I wrote this article when I worked a lot on Gitly back in 2012 but somehow never got around to publishing it. I thought it was too technical. Maybe someone will find it useful though so I’m posting it now for fun…
Just the other day I was chugging along nicely with the development of Gitly (my own Git client) when suddenly I stumbled across a peculiar issue. Gitly claimed that a file in the working directory was modified even though I know it wasn’t. No other Git client reported it as modified either so clearly it must be a bug in my code, right?
Obviously that was my initial thought as well so I started bug hunting. It must certainly be a problem with my code for calculating the SHA-1 hash for the file I thought. Well, it wasn’t. After debugging it for a while I got even more puzzled. It seemed that my code was right but that the values inside the Git repository was wrong! How could that be possible?!
- My program thinks that a file has been modified.
- I know that the file was not modified.
Seems like a bug that should be easy to fix, right? Well, it took me deep down the rabbit hole which is why I wanted to write about it…
(Bare with me if this is a little too technical…)
First, let’s take a step back and look at the whole picture here…

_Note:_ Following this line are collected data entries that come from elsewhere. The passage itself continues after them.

Relaxed structures from a DFT study of the reaction O-H* + InEt3 → O-InEt2* + C2H6 (first ligand exchange) on hydroxylated β-Ga2O3(010), with 5.8 terminal OH and 5.8 bridging OH per nm²

They can include metastable forms and reference structures, such as a clean host or a free molecule. Learned potentials proposed many of the starting structures, and made any amorphous part.

A slab (C4Ga48H41InO88), relaxed in r2SCAN+rVV10 with the first 64 atoms held:
182
Lattice="11.595 0 0 -2.9132 11.8541 0 0 0 30" pbc="T T F"
H 0.086 2.013 6
H 5.876 2.017 6.003
H 3.481 5.823 6.08
H 9.279 5.826 6.08
H 0.776 6.104 6.14
H 6.575 6.106 6.142
H 3.143 9.469 6.338
H 8.938 9.467 6.337
O 2.661 6.245 6.365
O 8.458 6.245 6.366
O -0.102 5.953 6.536
O 5.697 5.956 6.537
O 2.764 10.25 6.752
O 8.56 10.249 6.75
O -0.211 1.915 6.909
O 5.583 1.913 6.912
H -0.789 7.461 7.335
H 5.008 7.463 7.335
H 4.661 0.448 7.402
H 10.461 0.448 7.402
H -1.98 11.414 7.382
H 3.818 11.414 7.382
H 4.384 3.201 7.571
H 10.173 3.206 7.567
Ga 0.117 4.928 8.009
Ga 5.914 4.929 8.009
Ga 2.827 6.977 7.999
Ga 8.624 6.977 8
O 1.466 0.061 8.066
O 7.263 0.061 8.067
O -1.32 7.886 8.054
O 4.477 7.888 8.054
O 1.3 11.826 8.139
O 7.098 11.827 8.137
O 1.547 3.789 8.156
O 7.344 3.789 8.156
O 4.306 3.982 8.152
O 10.102 3.982 8.155
O 1.374 8.075 8.207
O 7.172 8.075 8.207
Ga 1.709 9.922 8.244
Ga 7.506 9.922 8.243
Ga 1.116 1.959 8.26
Ga 6.912 1.959 8.261
Ga 2.921 4.041 9.534
Ga 8.717 4.042 9.535
Ga 4.236 1.048 9.645
Ga 10.034 1.049 9.644
O 2.686 2.036 9.598
O 8.483 2.036 9.598
O 0.06 5.902 9.586
O 5.857 5.903 9.587
O 2.857 5.961 9.554
O 8.654 5.961 9.555
Ga -0.029 7.827 9.558
Ga 5.768 7.827 9.558
O 0.17 9.835 9.603
O 5.967 9.835 9.604
Ga -1.381 10.825 9.586
Ga 4.416 10.825 9.586
O 2.834 9.941 9.747
O 8.632 9.941 9.747
O 0.026 1.931 9.768
O 5.823 1.93 9.769
O -1.287 7.867 11.05
O 4.512 7.89 11.043
O 1.534 3.857 11.13
O 7.345 3.85 11.128
O 4.143 3.979 11.052
O 9.949 3.986 11.062
Ga 5.763 4.827 11.062
Ga -0.039 4.86 11.092
Ga 2.907 7.016 11.059
Ga 8.699 6.985 11.094
O 1.33 8.009 11.141
O 7.133 8.005 11.136
O -1.405 11.823 11.149
O 4.27 0.05 11.188
O 10.076 0.041 11.182
Ga 1.32 1.877 11.212
Ga 7.131 1.872 11.215
Ga 1.546 9.991 11.213
Ga 7.353 9.984 11.207
O 4.4 11.812 11.155
O 8.57 2.054 12.64
Ga 8.794 4.046 12.585
Ga 2.953 4.063 12.554
O 0.02 5.886 12.623
O 5.839 5.896 12.558
O 2.803 5.975 12.576
O 8.626 5.964 12.625
Ga -0.121 7.813 12.577
Ga 5.698 7.808 12.566
O 0.103 9.805 12.634
O 5.901 9.789 12.649
Ga 4.347 1.077 12.721
Ga 10.143 1.057 12.723
O 0.15 1.948 12.734
O 5.968 1.918 12.733
O 2.765 2.075 12.654
O 2.715 9.94 12.743
O 8.515 9.926 12.731
Ga -1.472 10.801 12.69
Ga 4.331 10.798 12.701
O 4.245 4.036 14.008
O 4.417 7.817 14.025
O -1.384 7.885 14.043
O 7.362 3.889 14.122
O 10.016 3.958 14.108
Ga 5.835 4.907 14.082
Ga 2.812 6.979 14.106
O 10.091 0.017 14.238
Ga 1.407 1.912 14.214
Ga 7.223 1.859 14.23
O 1.596 3.927 14.179
Ga -0.017 4.867 14.165
Ga 8.644 6.94 14.212
O 7.065 7.927 14.172
O 1.277 7.986 14.171
Ga 7.251 9.938 14.218
Ga 1.462 9.993 14.228
O -1.423 11.842 14.217
O 4.291 0.065 14.254
O 4.373 11.804 14.252
Ga 3.168 3.994 15.517
Ga 8.688 4.058 15.536
Ga -0.264 7.889 15.529
O 5.844 1.98 15.638
O 8.622 2.129 15.557
O 2.763 2.158 15.627
O 5.927 5.934 15.629
Ga 5.528 7.835 15.555
O 5.849 9.687 15.591
O 0.061 9.763 15.555
O 0.081 2.002 15.687
O 2.763 5.915 15.685
O 8.924 5.92 15.68
O 0.153 5.97 15.669
O 8.563 9.872 15.705
Ga 10.054 1.044 15.784
Ga 4.224 1.064 15.817
O 2.752 9.925 15.77
Ga -1.409 10.825 15.76
Ga 4.421 10.812 15.817
H 1.102 5.922 15.929
H 5.912 2.708 16.277
H 3.357 6.47 16.335
H 5.498 5.423 16.358
H 8.027 10.232 16.444
H 0.622 1.811 16.47
H 2.21 10.368 16.468
O 4.447 4.07 16.885
O 4.268 7.518 16.92
H 7.369 7.974 16.979
H 3.755 8.302 17.144
O -0.956 7.828 17.245
O 4.417 0.03 17.288
O 10.282 0.043 17.278
H -0.115 4.068 17.334
O 7.966 4.165 17.267
O 4.596 11.58 17.436
O -1.359 11.674 17.358
H 6.677 0.112 17.736
H 8.048 3.334 17.744
H -1 8.699 17.652
H -2.255 11.746 17.724
H 0.635 11.744 17.697
H 6.498 11.744 17.685
H 4.128 4.156 17.786
In 9.043 6.215 17.87
C 7.395 7.609 18.017
H 10.317 3.095 18.227
H 6.475 7.055 18.205
C -0.506 3.863 18.333
H 8.424 9.385 18.767
H 0.304 3.404 18.915
H 6.67 9.48 18.878
C -1.04 5.13 18.994
C 7.522 8.797 18.963
H -0.232 5.851 19.144
H 10.146 4.901 19.981
H 7.575 8.473 20.005

A slab (C4Ga48H41InO88), relaxed in r2SCAN+rVV10 with the first 64 atoms held:
182
Lattice="11.595 0 0 -2.9132 11.8541 0 0 0 30" pbc="T T F"
H 0.086 2.013 6
H 5.876 2.017 6.003
H 3.481 5.823 6.08
H 9.279 5.826 6.08
H 0.776 6.104 6.14
H 6.575 6.106 6.142
H 3.143 9.469 6.338
H 8.938 9.467 6.337
O 2.661 6.245 6.365
O 8.458 6.245 6.366
O -0.102 5.953 6.536
O 5.697 5.956 6.537
O 2.764 10.25 6.752
O 8.56 10.249 6.75
O -0.211 1.915 6.909
O 5.583 1.913 6.912
H -0.789 7.461 7.335
H 5.008 7.463 7.335
H 4.661 0.448 7.402
H 10.461 0.448 7.402
H -1.98 11.414 7.382
H 3.818 11.414 7.382
H 4.384 3.201 7.571
H 10.173 3.206 7.567
Ga 0.117 4.928 8.009
Ga 5.914 4.929 8.009
Ga 2.827 6.977 7.999
Ga 8.624 6.977 8
O 1.466 0.061 8.066
O 7.263 0.061 8.067
O -1.32 7.886 8.054
O 4.477 7.888 8.054
O 1.3 11.826 8.139
O 7.098 11.827 8.137
O 1.547 3.789 8.156
O 7.344 3.789 8.156
O 4.306 3.982 8.152
O 10.102 3.982 8.155
O 1.374 8.075 8.207
O 7.172 8.075 8.207
Ga 1.709 9.922 8.244
Ga 7.506 9.922 8.243
Ga 1.116 1.959 8.26
Ga 6.912 1.959 8.261
Ga 2.921 4.041 9.534
Ga 8.717 4.042 9.535
Ga 4.236 1.048 9.645
Ga 10.034 1.049 9.644
O 2.686 2.036 9.598
O 8.483 2.036 9.598
O 0.06 5.902 9.586
O 5.857 5.903 9.587
O 2.857 5.961 9.554
O 8.654 5.961 9.555
Ga -0.029 7.827 9.558
Ga 5.768 7.827 9.558
O 0.17 9.835 9.603
O 5.967 9.835 9.604
Ga -1.381 10.825 9.586
Ga 4.416 10.825 9.586
O 2.834 9.941 9.747
O 8.632 9.941 9.747
O 0.026 1.931 9.768
O 5.823 1.93 9.769
O -1.284 7.882 11.043
O 1.546 3.855 11.135
O 7.331 3.858 11.13
O 4.151 3.996 11.058
O 9.943 3.973 11.052
Ga -0.039 4.829 11.063
Ga 5.761 4.869 11.107
Ga 2.904 6.989 11.081
Ga 8.697 7.018 11.058
O 4.508 7.873 11.057
O 1.336 8.004 11.138
O 7.124 8.011 11.137
O 4.277 0.04 11.183
O 10.067 0.05 11.187
Ga 1.332 1.873 11.217
Ga 7.117 1.878 11.215
Ga 1.555 9.985 11.208
Ga 7.341 9.99 11.209
O -1.398 11.815 11.154
O 4.39 11.821 11.151
O 2.77 2.059 12.641
Ga 2.992 4.048 12.576
Ga 8.755 4.057 12.558
O 0.06 5.889 12.568
O 5.834 5.898 12.635
O 2.842 5.975 12.619
O 8.619 5.966 12.566
Ga -0.099 7.802 12.558
Ga 5.666 7.814 12.591
O 0.1 9.788 12.647
O 5.895 9.801 12.633
Ga 4.342 1.065 12.717
Ga 10.14 1.084 12.717
O 0.164 1.932 12.734
O 5.948 1.941 12.736
O 8.559 2.076 12.655
O 2.719 9.913 12.734
O 8.508 9.945 12.737
Ga -1.471 10.802 12.699
Ga 4.323 10.806 12.696
O 4.259 3.98 14.041
O 10.049 4.038 14.015
O -1.382 7.82 14.012
Ga 0.062 4.873 14.079
Ga 8.626 6.945 14.107
O 4.452 7.889 14.122
O 7.105 7.968 14.127
O 4.282 0.016 14.228
O 10.069 0.062 14.241
Ga 1.403 1.874 14.245
Ga 7.192 1.915 14.225
O 1.599 3.873 14.18
O 7.4 3.934 14.177
Ga 5.823 4.928 14.222
Ga 2.883 6.995 14.162
O 1.27 7.931 14.184
Ga 1.447 9.944 14.213
Ga 7.243 10.001 14.214
O -1.437 11.814 14.248
O 4.362 11.839 14.225
Ga 3.156 3.964 15.532
Ga 8.94 4.011 15.522
Ga -0.3 7.866 15.53
O 5.837 9.734 15.54
O 2.801 2.098 15.576
O 8.557 2.167 15.622
O 0.135 5.926 15.65
Ga 5.789 7.804 15.552
O 0.046 9.705 15.585
O 0.02 1.956 15.656
O 5.861 1.992 15.702
O 2.746 5.886 15.669
O 5.591 5.933 15.704
O 8.578 5.911 15.663
O 2.745 9.869 15.706
O 8.54 9.914 15.728
Ga 4.251 1.007 15.787
Ga 9.991 1.039 15.812
Ga -1.402 10.815 15.806
Ga 4.382 10.792 15.759
H 1.804 5.939 15.942
H -0.03 2.739 16.232
H -0.406 5.421 16.326
H 9.097 6.423 16.351
H 6.416 1.744 16.464
H 2.211 10.213 16.453
H 7.997 10.296 16.455
O 10.305 4.089 16.837
O -1.378 7.511 16.996
O 3.87 4.024 17.238
O 4.44 0.044 17.307
O 10.165 0.003 17.283
O 6.39 7.712 17.325
H 2.951 7.879 17.307
O 4.408 11.749 17.302
H -1.81 8.282 17.376
O -1.228 11.535 17.444
H 7.37 3.923 17.485
H 0.886 0.141 17.724
H 3.9 3.162 17.665
H 9.994 4.197 17.742
H 0.638 11.732 17.674
H 3.541 11.715 17.731
H 6.375 11.749 17.687
H 6.288 8.544 17.797
In 5.36 5.685 17.9
C 3.266 8.017 18.344
H 4.039 8.792 18.342
C 7.026 4.386 18.423
H 8.614 5.883 18.554
H 2.409 8.433 18.888
H 6.64 3.556 19.023
H 2.947 5.981 19.004
C 3.758 6.712 18.959
C 8.163 5.091 19.157
H 8.96 4.402 19.471
H 4.088 6.878 19.989
H 7.808 5.568 20.074

A slab (C4Ga48H41InO88), relaxed in r2SCAN+rVV10 with the first 64 atoms held:
182
Lattice="11.595 0 0 -2.9132 11.8541 0 0 0 30" pbc="T T F"
H 0.086 2.013 6
H 5.876 2.017 6.003
H 3.481 5.823 6.08
H 9.279 5.826 6.08
H 0.776 6.104 6.14
H 6.575 6.106 6.142
H 3.143 9.469 6.338
H 8.938 9.467 6.337
O 2.661 6.245 6.365
O 8.458 6.245 6.366
O -0.102 5.953 6.536
O 5.697 5.956 6.537
O 2.764 10.25 6.752
O 8.56 10.249 6.75
O -0.211 1.915 6.909
O 5.583 1.913 6.912
H -0.789 7.461 7.335
H 5.008 7.463 7.335
H 4.661 0.448 7.402
H 10.461 0.448 7.402
H -1.98 11.414 7.382
H 3.818 11.414 7.382
H 4.384 3.201 7.571
H 10.173 3.206 7.567
Ga 0.117 4.928 8.009
Ga 5.914 4.929 8.009
Ga 2.827 6.977 7.999
Ga 8.624 6.977 8
O 1.466 0.061 8.066
O 7.263 0.061 8.067
O -1.32 7.886 8.054
O 4.477 7.888 8.054
O 1.3 11.826 8.139
O 7.098 11.827 8.137
O 1.547 3.789 8.156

To find out what has changed in the working directory I compare the files of the latest commit in the repository with the files in the working directory. Each file has a SHA-1 hash that identifies it so to find out if a file is modified all I have to do is to compare the hashes. The file is a C# file called AppBootstrapper.cs that I knew for a fact hasn’t changed. In this particular case Gitly concludes that the files have different hashes and thus must be changed. My code that calculates the hash for this file in the working directory found it to be 2bdb764a6d2a8c7d92dc3f194f8a612c1f524795. But the file AppBootstrapper.cs is stored in the Git repository under a different hash which is eb72ad7dc91b71eba1fe6bf06b7186ed4c94a65b. Clearly something must be wrong here. Probably I am calculating something in the wrong way, right?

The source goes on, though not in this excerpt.